Dizon pointed out that consumers have the right to have access to truthful product information to facilitate sound choice and to be protected against the marketing of goods that are harmful to health and life.
Under the law, “a balloon, ball, marble, or toy or game which packaging is not in compliance with the requirements shall be considered a misbranded or banned hazardous substance and withdrawn from the market at the expense of the manufacturer or importer.”
A fine of not less than P10,000 but not exceeding P50,000 or imprisonment of not less than three months to two years, or both, await violators of the law.
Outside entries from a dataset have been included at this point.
Relaxed structures: Mg2H2SiO5

In Mg2H2SiO5, every Si atom was replaced by Ge or Sn. Each began in the structure of Mg2H2SiO5, and the atoms and the lattice relaxed within its symmetry.

Mg2H2GeO5 (Imm2), held on the lattice of Mg2H2SiO5, relaxed in PBEsol (VASP) (doubtful):
{"group": "Imm2", "cell": {"a": 8.502, "b": 10.793, "c": 5.043}, "sites": [["Ge", "4d", 0, 0.1481, 0.5066], ["H", "4c", 0.0886, 0.5, 0.1658], ["H", "4c", 0.11, 0.5, 0.6815], ["Mg", "8e", 0.2053, 0.1548, 0.9933], ["O", "2a", 0, 0, 0.6627], ["O", "2b", 0, 0.5, 0.0387], ["O", "4c", 0.1836, 0.5, 0.5315], ["O", "4d", 0, 0.1507, 0.1636], ["O", "8e", 0.172, 0.2111, 0.6334]]}

Relaxed structures: Pm-3m KHgF3(100) on Fm-3m KCl(100)

1 cell of KHgF3(100) on 1 of KCl(100), with [001] along [011]; the film is strained by −2.2% and −2.2% in the plane and +2.1% along its normal. The learned potential PET-MAD placed the film on the substrate, for up to three pairs of terminations. DFT then relaxed up to 6 Å on each side of the interface, with the rest of the substrate held and the rest of the film rigid, and the same atoms of each slab alone.

The interface (6 Cl, 15 F, 5 Hg and 11 K atoms), relaxed in r2SCAN+rVV10:
37
Lattice="4.4126 0 0 0 4.4126 0 0 0 51.84" pbc="T T F"
Cl 4.41 0.002 6.694
K 2.205 2.208 6.72
K 0.007 0.005 9.812
Cl 2.209 2.209 9.812
Cl 0 0 12.936
K 2.206 2.206 12.936
K 0 0 16.056
Cl 2.206 2.206 16.056
K 2.205 2.199 19.128
Cl 4.412 4.405 19.26
Cl 2.199 2.189 22.152
K 0.014 4.394 22.685
F 4.351 2.185 24.452
Hg 2.146 2.185 24.754
F 1.78 4.391 25.243
F 2.749 2.183 26.949
K 4.256 4.389 27.061
F 0.091 2.181 29.206
Hg 2.298 2.181 29.206
F 2.298 4.387 29.206
F 2.298 2.181 31.507
K 0.091 4.387 31.507
F 0.091 2.181 33.808
Hg 2.298 2.181 33.808
F 2.298 4.387 33.808
F 2.298 2.181 36.11
K 0.091 4.387 36.11
F 0.091 2.181 38.411
Hg 2.298 2.181 38.411
F 2.298 4.387 38.411
K 4.246 4.392 40.543
F 2.73 2.156 40.686
F 1.786 4.306 42.362
Hg 2.111 2.096 42.901
F 4.313 1.817 43.294
K 4.383 4.083 44.758
F 2.166 2.78 45.054

The strained slab of Pm-3m KHgF3(100) alone (15 F, 5 Hg and 5 K atoms), relaxed in r2SCAN+rVV10:
25
Lattice="4.4126 0 0 0 4.4126 0 0 0 34.56" pbc="T T F"
F 4.294 2.176 6.989
Hg 2.079 2.175 7.261
F 1.95 4.381 7.672
F 2.701 2.174 9.461
K 4.234 4.379 9.48
F 0.117 2.17 11.733
Hg 2.323 2.17 11.733
F 2.323 4.376 11.733
F 2.323 2.17 14.034
K 0.117 4.376 14.034
F 0.117 2.17 16.336
Hg 2.323 2.17 16.336
F 2.323 4.376 16.336
F 2.323 2.17 18.637
K 0.117 4.376 18.637
F 0.117 2.17 20.939
Hg 2.323 2.17 20.939
F 2.323 4.376 20.939
K 4.272 4.381 23.07
F 2.756 2.145 23.214
F 1.811 4.295 24.889
Hg 2.137 2.084 25.428
F 4.338 1.806 25.822
K 4.409 4.072 27.286
F 2.192 2.769 27.581

The interface (6 Cl, 15 F, 5 Hg and 11 K atoms), relaxed in r2SCAN+rVV10:
37
Lattice="4.4126 0 0 0 4.4126 0 0 0 51.84" pbc="T T F"
Cl 4.41 0.002 6.567
K 2.205 2.208 6.593
K 0.007 0.005 9.685
Cl 2.209 2.209 9.686
Cl 0 0 12.81
K 2.206 2.206 12.81
K 0 0 15.93
Cl 2.206 2.206 15.93
K 2.222 2.2 19.046
Cl 0.016 4.406 19.063
Cl 2.237 2.193 22.163
K 0.031 4.382 22.205
F 0.049 0.23 24.802
K 2.243 1.602 25.149
F 2.301 3.747 26.618
Hg 0.094 3.982 26.963
F 0.401 1.783 27.498
F 3.854 4.03 29.15
K 2.368 1.841 29.29
F 4.323 1.836 31.405
F 2.117 4.043 31.405
Hg 4.323 4.043 31.405
K 2.117 1.836 33.706
F 4.323 4.043 33.706
F 4.323 1.836 36.008
F 2.117 4.043 36.008
Hg 4.323 4.043 36.008
K 2.117 1.836 38.309
F 4.323 4.043 38.309
F 4.323 1.836 40.61
F 2.117 4.043 40.61
Hg 4.323 4.043 40.61
F 4.324 4.039 42.898
K 2.11 1.823 42.998
F 4.31 1.826 45.11
F 2.107 4.025 45.054
Hg 4.313 4.034 45.211

The strained slab of Pm-3m KHgF3(100) alone (15 F, 5 Hg and 5 K atoms), relaxed in r2SCAN+rVV10:
25
Lattice="4.4126 0 0 0 4.4126 0 0 0 33.6" pbc="T T F"
F 0.058 0.251 6.629
K 2.25 1.537 6.895
F 2.314 3.68 8.342
Hg 0.108 3.959 8.76
F 0.427 1.763 9.309
F 3.861 4.016 10.944
K 2.385 1.831 11.093
F 4.321 1.841 13.216
F 2.114 4.047 13.216
Hg 4.321 4.047 13.216
K 2.114 1.841 15.517
F 4.321 4.047 15.517
F 4.321 1.841 17.819
F 2.114 4.047 17.819
Hg 4.321 4.047 17.819
K 2.114 1.841 20.12
F 4.321 4.047 20.12
F 4.321 1.841 22.422
F 2.114 4.047 22.422
Hg 4.321 4.047 22.422
F 4.322 4.044 24.709
K 2.107 1.828 24.81
F 4.307 1.83 26.921
F 2.104 4.03 26.865
Hg 4.31 4.039 27.022
Relaxed structures: Hf3ZrS6Se2

One point defect at a time was put into Hf3ZrS6Se2: Se-on-S antisite (site 4 of 6); S-on-Se antisite (site 2 of 2). The perfect cell has 24 atoms. Its lattice was held, and the atoms relaxed.

A neutral Se-on-S antisite (site 4 of 6) in Hf3ZrS6Se2 (Cm), 24-atom cell, relaxed in PBE+D3(BJ) (VASP):
24
Lattice="-1.5908 -3.6399 6.0853 -1.5908 3.6399 6.0853 -10.53 1.82 -5.9772" pbc="T T T"
Hf -10.524 1.819 -5.962
Hf -11.307 0.001 -2.914
Hf -11.321 3.64 -2.921
Se -10.01 1.824 -1.497
Se -4.38 1.819 -0.066
Hf -12.114 1.822 0.123
S -7.607 0.002 0.204
S -11.002 0 1.501
S -10.995 3.64 1.499
Se -2.092 -0.006 1.642
Hf -6.484 1.82 1.576
S -5.337 0.001 2.928
S -5.337 3.638 2.929
S -8.411 -1.82 3.197
S -8.424 1.819 3.186
Zr -7.296 0.011 4.587
Se -11.6 1.817 4.589
Zr -7.296 3.628 4.587
S -2.695 -1.82 4.72
S -2.703 1.821 4.722
S -6.144 1.82 5.987
S -9.197 -0.003 6.289
Se -3.683 0.007 7.727
Hf -8.05 1.82 7.651

A neutral S-on-Se antisite (site 2 of 2) in Hf3ZrS6Se2 (Cm), 24-atom cell, relaxed in PBE+D3(BJ) (VASP):
24
Lattice="-1.5908 -3.6399 6.0853 -1.5908 3.6399 6.0853 -10.53 1.82 -5.9772" pbc="T T T"
Se -10.033 1.82 -1.514
S -4.522 1.817 -0.074
Hf -0.036 0 0.003
S -7.589 0 0.221
S -11.022 0.004 1.479
S -11.021 3.637 1.479
Hf -6.446 -1.819 1.58
Hf -6.446 1.819 1.58
S -1.949 0 1.664
S -5.305 -0.001 2.945
S -5.313 3.64 2.946
Hf -0.822 -1.807 3.029
Hf -0.823 1.807 3.028
S -8.385 -1.818 3.218
S -8.384 1.818 3.218
Zr -7.248 0 4.617
Se -11.637 1.82 4.565
Zr -7.252 3.639 4.617
S -2.729 -1.82 4.7
S -2.729 1.82 4.7
S -6.113 1.823 6.012
Hf -1.603 0 6.083
S -9.175 0 6.305
Se -3.714 0 7.703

R.A. 10620 assigned the Department of Trade and Industry (DTI) and the Department of Health (DOH) to regularly publish a list of all manufacturers, importers, distributors and retailers who failed to comply with the requirements of the law, and a list of all misbranded or banned hazardous substances disallowed for sale and distribution, respectively.
“We are excited to see and even contribute to the lists that the DTI and DOH are tasked to do. The information on these lists will surely assist consumers in making informed and healthy purchasing decisions,” Dizon said.
As the Implementing Rules and Regulations of R.A. 10620 are prepared, the EcoWaste Coalition proposed a parallel review of the Philippine National Standards for safety of toys to ensure essential amendments are made in light of relevant policy developments on children’s health and safety, nationally and globally.
Senators Miriam Defensor Santiago and Manny Villar authored the Senate version of R.A. 10620, while its House version was authored by Representatives Diosdado Arroyo, Gloria Macapagal-Arroyo and Rufus Rodriguez.